Armed intruders broke into a suburban home and shot the boy - the son of then Finks associate Mark Sandery - twice in the leg.

A source told the Herald Sun that the Finks were offering $500,000 to anyone who could help them track down those responsible.

In 2014, prospective Hells Angel Aaron Cluse was jailed for more than a decade after pleading guilty to charges of aggravated serious criminal trespass and two counts of aggravated endangering life.

Mark Sandery’s son was shot in the leg in 2011.
Mark Sandery’s son was shot in the leg in 2011.

"Finks Terror Team" exposed

On the Gold Coast, expansive details of the Finks' operations were exposed in Queensland's first attempt to have a motorcycle club declared a criminal organisation.

Evidence filed at the Supreme Court in 2012 revealed the Finks' murky history of drug deals, sexual assaults, murders, home invasions and extortion.

The "Finks Terror Team" - allegedly the gang's enforcement arm - was exposed in the documents, as was the identity of at least 47 members of the club's Gold Coast chapter.

Violence continues

Also in 2012, Melbourne-based Fink Mark James Graham was charged after a shooting at a Gold Coast shopping centre.

Mark James Graham at court.
Mark James Graham at court.

Senior Bandido Jacques Teamo and an innocent female shopper were shot in the incident.

In the days after the shooting the Finks distanced themselves from Graham saying they did not sanction the shooting.

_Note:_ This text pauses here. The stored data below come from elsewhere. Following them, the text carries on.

Q: What does HSE06 give for Al1 As2 Ga1 [P2₁/m, #11] (at the lattice parameters of GaAlP₂)?
A: The theoretical smallest direct gap is 0.720 eV.

Q: What does HSE06 give for Br4 Fr5 H1 [I4/m, #87]?
A: The theoretical smallest direct gap is 3.822 eV.

Task: estimate the HSE06 result for Pb1 Si6 Sn1 [P-42m, #111] (at the lattice parameters of SnGeSi₆).
Answer: theoretical smallest direct gap 0.201 eV

Q: What does LDA give for Br3 Fr4 I1 [Cmmm, #65]?
A: The theoretical smallest direct gap is 3.233 eV.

{"compound": "Sc3RhAu2", "space_group": "P4/mmm", "method": "r2SCAN", "Rh-site V_zz [×10²¹ V/m²]": -1.29, "Rh-site field-gradient asymmetry parameter": 0.00}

Task: estimate the HSE06 (partly with r²SCAN force constants) + T-matrix and Boltzmann transport result for Te at the C position (Te_{C}) in 3C-silicon carbide (charge +2, no free-carrier scattering, 1e20 defects/cm³) (remark: the same calculation in r2SCAN missed its lab check on dopants that give free carriers; the defect's scattering is probably a little low; may not be converged in the phonon mesh).
Answer: thermal conductivity (lattice part, 200 K) 225 W m-1 K-1, thermal conductivity (lattice part, 400 K) 150 W m-1 K-1 and thermal conductivity (lattice part, 600 K) 113 W m-1 K-1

{"formula": "C14 CeOs2", "sg": "P63/mmc", "xc": "DFT-r2SCAN", "ΔE_f [eV per atom]": -0.24}
{"formula": "TcW₁₈Zn₁₇N₃₆", "sg": "No. 8", "xc": "DFT-r2SCAN", "ΔE_f [eV per atom]": -0.38}
{"formula": "In2SnS", "sg": "I-42d", "xc": "r2SCAN+rVV10", "ΔE_f [eV per atom]": -0.29}
{"formula": "AuK₂As", "sg": "No. 63", "xc": "DFT-r2SCAN", "ΔE_f [eV per atom]": -0.63}
{"formula": "GeSbSe", "sg": "No. 12", "xc": "r2SCAN+D4", "ΔE_f [eV per atom]": -0.10}
{"formula": "NaTiO(BO3)", "sg": "Pnma", "xc": "DFT-r2SCAN", "ΔE_f [eV per atom]": -2.77}
{"formula": "AgOCN", "sg": "P21/m", "observed": "formation enthalpy -22.8 kcal/mol (cyanate, 298 K)", "xc": "r2SCAN+rVV10", "ΔE_f [eV per atom]": -0.29}
{"formula": "SnCu₆Pd₁₂", "sg": "No. 148", "xc": "DFT-r2SCAN", "ΔE_f [eV per atom]": -0.16}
DFT results

PBEsol predicts that Li₄SrSe₂I₂ in P4/mmm has a volume per atom of 27 Å³/atom.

ωB97M-V/SMD//B3LYP-D4 with no outer waters predicts that aqueous [Cu(N2H4)(H2O)2]⁺ (T-shaped, singlet, ligand bound by 1 amine N; ligand, in any protonation state: hydrazine) has a Cu–N(amino) WBI of 0.26, a smallest Cu–O(water) Wiberg bond index (WBI) of 0.04 and a max Wiberg BO for Cu–aqua bonds of 0.19.

ωB97M-V/SMD//B3LYP-D4 with no outer waters gives [Cu(C2H7NO)(OH)](aq) (linear, singlet, ligand bound by 1 amine N, protonated at alcohol O; ligand, in any protonation state: ethanolamine) a Cu–N(amino) WBI of 0.27 and a Cu–hydroxido Wiberg BO of 0.30.

ωB97M-V/SMD//B3LYP-D4 with no outer waters gives the aqueous [Cu(C3H10N2)(H2O)3]²⁺ ion (square pyramidal, doublet, ligand bound by 2 amine N; ligand, in any protonation state: 1,3-diaminopropane) (remark: a structure keeps a stray imaginary mode) a Cu–N(amino) WBI of 0.29, a smallest Cu–O(water) Wiberg bond index (WBI) of 0.07 and a max Wiberg BO for Cu–aqua bonds of 0.15.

DFT results

Formula	Space group	System	Method	Calculated minimum direct band gap [eV]	observed
trigonal Br6CsSbSn	P312	-	PBEsol+D3(BJ)	2.463	-
YAuSSe	Cmm2	-	BEEF-vdW	0.450	-
trigonal CaMg2Sb2	P-3m1	ε = +1.5% along [11-20], all other strain components zero	revPBE0	2.599	-
Cu2CdGeSe3Te	Cm	-	DFT-HSE06	0.807	-
Sb2Se3	P-1	on the lattice of Sb2S3	optB88-vdW	0.903	unstrained Sb2Se3 (orthorhombic, Pnma): smallest direct gap = 1.17 eV (298 K)
orthorhombic Br3ClGeK2	Immm	in the unit cell of Rb2GeClBr3	BEEF-vdW	1.659	-
stannite Cu2HgSiTe4	I-42m	-	B3LYP	1.132	-
trigonal As8Ga9N	P31m	(10-10) biaxial strain, ε = +0.8%	DFT-HSE06	0.285	-
rhombohedral IGZO (InGaZnO4)	R3m	(0001) biaxial strain, ε = -1%	AM05	1.268	unstrained InGaZnO4 (R-3m): band gap = 3.27 eV (powder, optical gap)
rhombohedral zinc indium selenide (ZnIn2Se4)	R3m	-	TASK	0.722	ZnIn2Se4 (phase not stated): smallest direct gap = 2.0 eV
cubic Ru2SiTi	Fm-3m	-	HSEsol	1.228	-
hexagonal CaLiP	P-6m2	in the unit cell of LiSrP	DFT-HSE06	1.865	-
monoclinic GaInSSe	Cm	-	HSE06+D3(BJ)	2.388	-
In3Al4As7	R3m	-	DFT-HSE06	1.466	-
MgSnF6	Fm-3m	at 8 GPa	DFT-r2SCAN	6.652	-
tetragonal AuI4In	I-4	-	DFT-HSE06	2.620	-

Calculations on MAB phase Mo$_{2}$AlB$_{2}$ with r2SCAN+rVV10 yield an E$_{f}$ of -0.48 eV atom⁻¹.
With DFT-r2SCAN, we obtain for PbMg(CO3)2 (space group R-3) an E$_{f}$ of -1.85 eV atom⁻¹.
In experiments on WC (P-6m2), the formation enthalpy is -41 kJ/mol (298 K). With DFT-r2SCAN, we obtain for hexagonal tungsten carbide an E$_{f}$ of -0.17 eV atom⁻¹.
With optB86b-vdW, we obtain for AgGaP2S6 (space group C2) an E$_{f}$ of -0.33 eV atom⁻¹.
Calculations on Hf2ON2 (space group Iba2) with DFT-r2SCAN yield an E$_{f}$ of -2.47 eV atom⁻¹.
With DFT-r2SCAN, we obtain for CsNb2Se4 (space group Pmm2) an E$_{f}$ of -1.23 eV atom⁻¹.
Calculations on HoNi4As2 (space group P42/mnm, No. 136) with DFT-r2SCAN yield an E$_{f}$ of -0.66 eV atom⁻¹.
Calculations on triclinic ZrS$_{2}$Br$_{2}$ (space group P-1) with HSE06+D3 yield an E$_{f}$ of -1.34 eV atom⁻¹.
Calculations on monoclinic RbSiHS (space group P2$_{1}$/m) with r2SCAN+rVV10 yield an E$_{f}$ of -0.76 eV atom⁻¹.
With DFT-r2SCAN, we obtain for cubic TiNi$_{12}$Si$_{3}$ (space group Im-3m) an E$_{f}$ of -0.43 eV atom⁻¹.
Calculations on cubic Cs$_{2}$BeTiO$_{4}$ (space group F-43m) with DFT-r2SCAN yield an E$_{f}$ of -2.67 eV atom⁻¹.
Calculations on triclinic Pb$_{8}$Zn$_{3}$F$_{22}$ (space group P1) with DFT-r2SCAN yield an E$_{f}$ of -2.57 eV atom⁻¹.
Calculations on BaSi2P2ON6 (space group Pmn21) with DFT-r2SCAN yield an E$_{f}$ of -1.34 eV atom⁻¹.
Calculations on La7Ni9 (space group Pm-3m) with DFT-r2SCAN yield an E$_{f}$ of -0.11 eV atom⁻¹.
With r2SCAN+rVV10, we obtain for hexagonal In$_{2}$Bi (space group P6$_{3}$/mmc) an E$_{f}$ of 0.02 eV atom⁻¹.
With DFT-r2SCAN, we obtain for NdRhSi (space group P213) an E$_{f}$ of -1.02 eV atom⁻¹.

Graham was jailed for 12 year and three months.

He patched over to the Mongols in 2013.

Finks patch over

In 2013 it was reported a large number of Finks, possibly up to 95 per cent of members, had patched over to the Mongols.

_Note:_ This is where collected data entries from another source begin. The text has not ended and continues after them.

We ran r2SCAN on Sc4Ni2PdCu in R-3m (remark: metallic, and in good metals electrons carry most of the heat) and found that its Pugh's ratio B/G is 2.47, its longitudinal wave velocity is 5.41 km/s, its shear wave velocity is 2.77 km/s, its average elastic wave velocity v_m is 3.11 km/s, its θ_D is 363 K and its lower limit of lattice thermal conductivity is 0.94 W/(m K).

When cubic YRu4As12 in Im-3 is calculated with r2SCAN (remark: metallic, and in good metals electrons carry most of the heat), the Pugh's ratio B/G is 1.80, the longitudinal wave velocity is 5.65 km/s, the shear wave velocity is 3.19 km/s, the average elastic wave velocity v_m is 3.55 km/s, the θ_D is 402 K and the lower limit of lattice thermal conductivity is 0.97 W/(m K).

We ran r2SCAN on orthorhombic Pd3B in Imm2 (remark: metallic, and in good metals electrons carry most of the heat) and found that its Pugh's ratio B/G is 4.05, its longitudinal wave velocity is 4.67 km/s, its shear wave velocity is 2.01 km/s, its average elastic wave velocity v_m is 2.28 km/s, its θ_D is 287 K and its lower limit of lattice thermal conductivity is 0.87 W/(m K).

We ran r2SCAN on monoclinic La3Ag2Sn4 in C2/m (remark: metallic, and in good metals electrons carry most of the heat) and found that its Pugh's ratio B/G is 1.93, its longitudinal wave velocity is 3.86 km/s, its shear wave velocity is 2.14 km/s, its average elastic wave velocity v_m is 2.38 km/s, its θ_D is 234 K and its lower limit of lattice thermal conductivity is 0.50 W/(m K).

DFT results

At the r2SCAN level, a Pt dopant on an Al site in chalcopyrite silver aluminum disulfide (I-42d) (1 out of 10) shows a net spin magnetic moment per cell of 3 μB and a largest on-site spin moment of 1.063 μB.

Computed values

| Crystal | System | Functional | Remark | Result |
|---|---|---|---|---|
| phosphosilicate glass (PSG) with P:Si = 1:8 (Si₃₂P₄O₇₄ model) | reaction Si-O + NH3 → Si-NH2 + H-O of one molecule with one Si-O bond, at one 1.65 Å bond selected for a low transition-state energy, attacked Si coordinated by 4 O, leaving O by 1 P and 1 Si, Si–O–P angle 153° | r2SCAN+rVV10 | the glass is a bond-switching model | ZPVE contribution to the reactant-complex energy (w.r.t. the infinitely separated molecule and glass) 0.16 eV; ZPE-corrected minus uncorrected reaction energy (both measured from the free gas and the empty glass) 0.09 eV |
| hydrogenated amorphous silicon carbide (SiC:H) with 42% H (modelled as Si40C44H60) | reaction Si-C + HF → Si-F + H-C of one molecule with one Si-C bond, at one 1.91 Å bond picked for a low product, with the attacked Si bonded to 1 H and 3 C, and the leaving C to 1 H and 3 Si at angles of 101°, 103° and 131° to the bond | r2SCAN+rVV10 | the glass is a bond-switching model | ZPVE contribution to the reactant-complex energy (w.r.t. the infinitely separated molecule and glass) 0.06 eV; zero-point energy correction to the transition-state energy relative to the free gas and the empty glass -0.07 eV; ZPE-corrected minus uncorrected reaction energy (both measured from the free gas and the empty glass) 0.13 eV |
| amorphous silicon oxycarbide with 9% C and no H (modelled as Si42C10O64) | reaction Si-C + NH3 → Si-NH2 + H-C of one molecule with one Si-C bond, at one 1.89 Å bond picked as typical, with the attacked Si bonded to 3 O and 1 C, and the leaving C to 4 Si at angles of 107°, 114° and 117° to the bond | r2SCAN+rVV10 | the glass is a bond-switching model; other bonds change too | ZPVE contribution to the reactant-complex energy (w.r.t. the infinitely separated molecule and glass) 0.19 eV |
| hydrogenated amorphous silicon carbonitride (SiCN:H) with 39% H (modelled as Si36N22C28H54) | reaction Si-C + CH3OH → Si-OCH3 + H-C of one molecule with one Si-C bond, at one 1.87 Å bond picked as typical, with the attacked Si bonded to 1 N and 3 C, and the leaving C to 2 H and 2 Si at angles of 105°, 113° and 117° to the bond | r2SCAN+rVV10 | the glass is a bond-switching model | ZPVE contribution to the reactant-complex energy (w.r.t. the infinitely separated molecule and glass) 0.03 eV; zero-point energy correction to the transition-state energy relative to the free gas and the empty glass -0.07 eV; ZPE-corrected minus uncorrected reaction energy (both measured from the free gas and the empty glass) 0.12 eV |
| amorphous carbon-doped silicon oxide (SiCOH) with a methyl/Si molar ratio of two thirds (represented by Si₂₇C₁₈O₄₅H₅₄) | reaction Si-O + NH3 → Si-NH2 + H-O of one molecule with one Si-O bond, single 1.63 Å bond picked for low TS energy, attacked Si 4-fold coordinated by O, leaving O 2-fold coordinated by Si, bond angle at that O 126° | r2SCAN+rVV10 | the glass is a bond-switching model | ZPVE contribution to the reactant-complex energy (w.r.t. the infinitely separated molecule and glass) 0.05 eV; zero-point energy correction to the transition-state energy relative to the free gas and the empty glass 0.05 eV; ZPE-corrected minus uncorrected reaction energy (both measured from the free gas and the empty glass) 0.07 eV |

crystal; space group; theory; mean atomic volume [Å^3/atom]; experiment
BaLaRh; P-3m1; GGA-PBE; 40; -
monoclinic Sn2OF5; C2/m, monoclinic; GGA-PBE; 15; volume = 14.19 Å³/atom (293 K, diffraction)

In Melbourne, former Finks members cleaned out their headquarters in Port Melbourne and decked out the inside of the clubhouse in their new colours - black and white.

At least nine of 12 Finks chapters across the nation patched over to the Mongols.

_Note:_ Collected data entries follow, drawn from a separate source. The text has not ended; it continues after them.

Simulation summary

LDA run on PtSrAs(11-20) surface (space group No. 194), 4.3 Å film finished: density of states within about 0.4 eV of the Fermi level = 0.603 states/eV per atom
GGA-PBE run on beta-tin germanium finished: density of states within about 0.4 eV of the Fermi level = 0.424 states/eV per atom
GGA-PBE run on MoTa3W4 (space group No. 6) finished: density of states within about 0.4 eV of the Fermi level = 0.804 states/eV per atom, energy of mixing from WMo and WTa in the Ama2 structure = 4.878 meV/atom
RPBE run on SnInNb6 (space group No. 200), In_Sn^{×}, 32-atom cell finished: density of states within about 0.4 eV of the Fermi level = 1.226 states/eV per atom
GGA-PBEsol run on CrWO4 (space group No. 113), V_W^{×}, 24-atom cell (remark: doubtful: the average over energy may be far from the value at the Fermi level itself, and can even change the other way) finished: density of states within about 0.4 eV of the Fermi level = 0.258 states/eV per atom, spin polarisation near the Fermi level = -44.43 %
LDA run on Ta2W4CN5 (space group Cm) finished: density of states within about 0.4 eV of the Fermi level = 0.396 states/eV per atom
LDA run on Pb2SnCa (space group No. 123), Sr_Ca, 12.5% Sr (remark: doubtful) finished: density of states within about 0.4 eV of the Fermi level = 0.371 states/eV per atom
optB88-vdW run on TaHfSi2 (space group No. 123), V_Hf^{×}, 32-atom cell finished: density of states within about 0.4 eV of the Fermi level = 0.509 states/eV per atom
GGA-PBE run on W3Mo2Si10 (space group C2/m) finished: density of states within about 0.4 eV of the Fermi level = 0.127 states/eV per atom
RPBE run on CdLi (space group No. 166) finished: density of states within about 0.4 eV of the Fermi level = 0.377 states/eV per atom
GGA-PBE run on AlGa2N2As (space group No. 156) finished: density of states within about 0.4 eV of the Fermi level = 0.180 states/eV per atom
optB88-vdW run on Heusler LiPd2Ge (space group Fm-3m), neutral Pd vacancy, 32-atom cell finished: density of states within about 0.4 eV of the Fermi level = 0.388 states/eV per atom
GGA-PBEsol run on MoCrCN (space group No. 187), O_C, 1 in 8 finished: density of states within about 0.4 eV of the Fermi level = 0.454 states/eV per atom
r²SCAN run on Nb3TaN4 (space group No. 8), V_N^{×} (next to 4 Nb and 2 Ta), 24-atom cell finished: density of states within about 0.4 eV of the Fermi level = 0.249 states/eV per atom
LDA run on Ru3TiO8 (space group No. 148), V_O^{×} (next to 2 Ru and 1 Ti), 24-atom cell finished: density of states within about 0.4 eV of the Fermi level = 0.680 states/eV per atom
optB88-vdW run on TaBiS4 (space group No. 8), V_Bi^{×}, 36-atom cell finished: density of states within about 0.4 eV of the Fermi level = 0.262 states/eV per atom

But by 2014 the gang was bouncing back, rebranding its logo to the gun-toting Bung and recruiting new members.

Ringwood clubhouse raided

Raids on a Ringwood clubhouse in 2015 revealed plans by members of that chapter to kidnap a former Fink who had left the club on "bad grounds".

Numerous people were arrested during raids across Melbourne and police allegedly uncovered two clandestine labs for making ice, drugs, guns, gun-making equipment, stolen cars and motorbikes.

Police remove a motorcycle from Finks Ringwood club.
Police remove a motorcycle from Finks Ringwood club.

Recent developments

The national president of the Finks moved to Victoria earlier this year from NSW, with the gang looking to re-establish a foothold in the state.

Kosh Radford, aka Koshan Rashidi, appeared in Parramatta Local Court late last year agreeing to post a second $10,000 surety so he could move to Endeavour Hills.

Radford's lawyer, Asem Taleb, told the court his client had been forced to go back to look for work in the construction industry in Victoria, having previously held jobs there in the past.

Kosh Radford.
Kosh Radford.

Radford was in court facing six charges including resisting arrest and assaulting a police officer after he allegedly set his dog on two male constables at his home in Sydney's northwest last November.

Just a few days earlier, on November 8, Radford was barred from entering Bali and sent back home to Sydney after Indonesian Police received a tip-off from Australian intelligence sources.

The Finks hit the headlines last month when the Frankston home of enforcer Brent James (BJ) Reker was a target in a shooting.

Reker outside his home on the day of the shooting. Picture: Nicole Garmston
Reker outside his home on the day of the shooting. Picture: Nicole Garmston

Reker's house was sprayed with bullets while his baby slept inside. It is not known who shot at the house, but Reker was allegedly attacked at a Frankston pub weeks before the shooting.

Following initial suggestions the Hells Angels might have been involved, the Herald Sun understands police are moving away from the theory that another outlaw motorcycle gang was involved in that incident.

A forensic officer investigates the shooting. Picture: Nicole Garmston
A forensic officer investigates the shooting. Picture: Nicole Garmston

Radford took control of the Finks motorcycle club following their 2013 merger with the Mongols.